==== Excerpted passage ====

What is worrying is where the students misdirect their anger at innocent people and those they perceive to be the cause of their failure to write a particular subject.

Last year Bright SHS students brutalized invigilators and even reporters on August 6 for strict supervision.

The GES indicates that there is intended harassment of juniors in forms one and two for which some of the first-year students have left for fear of being harassed by their seniors after their final paper on Friday, October 8.

A media report published online on September, weeks before the GES caution, indicated that some aggrieved final-year students of Osei Tutu Senior High School in the Ashanti Region had cut down all plantain trees on a farm belonging to their Assistant Headmaster in-charge of Administration, Mr. Francis Adu, leaving behind a note threatening that they would “amputate” him next time.

Mr. Adu’s offence was that over the years, he had been too strict in supervising WASSCE papers, an attitude he repeated on September 13 during the writing of the Science paper.

====

§ Required action 1:
List every date in the passage on student misconduct that gives both a month and a day number, in order of appearance.
§ Required action 2:
Using the passage on student misconduct, answer each of the following briefly.
(a) Whom did Bright SHS students brutalize last year?
(b) What trees were reported cut down on the farm belonging to Mr. Francis Adu?
(c) Which paper was being written on September 13?

==== Dataset content ====

| Crystal | System | Method | Remark | Result |
|---|---|---|---|---|
| wurtzite GaN with Dy on 4.17% of the cation sites | stress-free, one quasi-random Ga46Dy2N48 cell | DFT (r2SCAN) | not checked against measurements | lattice constant a 3.209 Å; lattice constant c 5.211 Å |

====

§ Exercise output 1:
August 6; October 8; September 13

§ Exercise output 2:
(a) Invigilators and even reporters
(b) Plantain trees
(c) The Science paper